Posted on: 2023-05-28 20:33:36 by davidof

2022-23 Swiss Avalanches

Twenty-one people were killed in avalanches in Switzerland last season in 16 incidents. A total of 137 incidents were reported to the SLF (Institute for Snow and Avalanche Research in Davos) involving 222 people of which 34 were buried. This is above the 20 year average of 17 fatalities.

11 of the incidents were ski touring, 4 off piste skiing and one on a resort piste but apparently reserved for piste basher use (see photo). 11 incidents occurred at risk 3 on the 5 point scale, 3 at risk 2 and 1 at risk 4 and 1 where no avalanche bulletin was issued (out of season). The off piste incidents were at risk 3 and 4.

9 incidents were on north sector slopes, 5 on south sector slopes and the remainder on east facing slopes. All fatal incidents were above 2000 meters altitude but this was certainly related to the lack of snow lower down.

6 of the incidents occured during the winter months (Dec to Feb: 3 in Dec, 2 in Jan and 1 in Feb), 10 in the spring (6 in Mar, 2 in April, 2 in May. This is quite an unusual distribution. The majority of incidents are typically in January and February.

The one on piste fatal incident was in Samnaun on the 29th April 2023. Two female skiers were caught by a wet snow slide around 13h00 in Val Musauna when taking a small variant to the main piste normally used by piste bashers. The victim was found after some delay by an avalanche rescue dog. The slide was caused by rapidly warming temperatures at the end of the month.

The winter of 2022/23 was significantly warmer and drier than normal.

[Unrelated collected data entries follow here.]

First-principles data

| Compound | Symmetry | Case | Method | Remark | Result |
|---|---|---|---|---|---|
| NaTiO2 | R3m | Pb substituting for Ti, 1 in 7 | r²SCAN+rVV10 | - | density of states within about 0.4 eV of the Fermi level 0.333 states/eV per atom |
| FeMg3B8 | Cmmm | Mn on the Mg site (site 2 of 2), 1 in 6 | DFT-PBE | - | density of states within about 0.4 eV of the Fermi level 0.319 states/eV per atom; spin polarisation near the Fermi level -2.11 %; net spin moment of the cell 6.008 μB; largest spin moment on one atom 2.412 μB |
| Ge3C | P6_3mc | neutral Ge-on-C antisite, 32-atom cell | DFT-r2SCAN | - | density of states within about 0.4 eV of the Fermi level 0.120 states/eV per atom |
| NiCoSi4 | Pmmn | - | DFT (LDA) | - | density of states within about 0.4 eV of the Fermi level 0.184 states/eV per atom |
| Cu3InO2 | R-3m | neutral native O interstitial, 24-atom cell | DFT-PBEsol | - | density of states within about 0.4 eV of the Fermi level 0.241 states/eV per atom |
| GaCuTe2 | R-3m | Co on the Cu site, 1 in 7 | DFT-PBE | - | density of states within about 0.4 eV of the Fermi level 0.521 states/eV per atom |
| CoTe | P63/mmc | - | DFT-PBE | doubtful: the average over energy may be far from the value at the Fermi level itself, and can even change the other way | density of states within about 0.4 eV of the Fermi level 0.856 states/eV per atom |
| Ta4C3 | R3m | N substituting for C (site 1 of 3), 1 in 12 | DFT-PBE | - | density of states within about 0.4 eV of the Fermi level 0.302 states/eV per atom |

There was snow cover above 2000m from the beginning of November but there was only intermittent snow cover lower down during the winter, snow below 1000 m was rare. The mean snow depths were well below average over the entire winter. Between mid-February and mid-March, snow depths in the Swiss Alps were lower than at any time since measurements began.

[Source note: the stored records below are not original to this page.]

{"compound": "ferroelectric KH2PO4", "experiment": "KH2PO4 (I-42d): density 2.34 g/cm³ (single crystal, 293 K)", "method": "r²SCAN", "crystallographic density Dx [g/cm³]": 2.33, "energy above the lowest-energy combination of other phases [meV per atom]": -23, "atomization energy per atom [eV per atom]": 4.50}
{"compound": "HgWSe2", "space_group": "P63/mmc", "method": "HSE", "calculated minimum direct band gap [eV]": 0.94, "calculated band-gap energy (incl. SOC) [eV]": 0.67}
{"compound": "Fe(SCN)2", "space_group": "C2/m", "method": "r2SCAN+rVV10", "interlayer sliding barrier [meV/Å²]": 3.38, "sliding energy barrier (higher value if there are two interlayer gaps) [meV/Å²]": 3.38}
{"compound": "GaAlO3", "space_group": "R3c", "system": "(11-20) surface", "method": "r²SCAN", "surface formation energy [J m⁻²]": 1.95}
{"compound": "Ba3CaAl8O16", "space_group": "P-31m", "method": "HSE", "calculated minimum direct band gap [eV]": 6.16}
{"compound": "Y3NbO7", "space_group": "C2221", "method": "r²SCAN", "bulk modulus [GPa]": 146}
{"compound": "Co2NiSi6", "space_group": "Immm", "method": "r²SCAN", "ΔEf [eV per atom]": -0.43}
{"compound": "Ge2AsTe3", "space_group": "Immm", "method": "r2SCAN+rVV10", "atomic volume [Å^3/atom]": 25.6}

There were periods of increased avalanche activity in the second half of December and in the first half of January and February. However, due to the poor snow conditions and the infrequent snowfall, avalanche activity was relatively low from January to early March. The widespread abundant March precipitation in combination with a weak old snowpack caused a critical avalanche situation and a number of avalanche accidents. The March snow also ensured that snow conditions at high altitudes improved significantly in the north, with snow depths approaching the average by late March.

Compared to the average of the last ten years, by the end of March danger level 2 (moderate) was forecast somewhat more frequently, danger level 3 (considerable) around the same, and danger levels 1 (low) and 4 (high) somewhat less frequently. Danger level 5 (very high) was not used.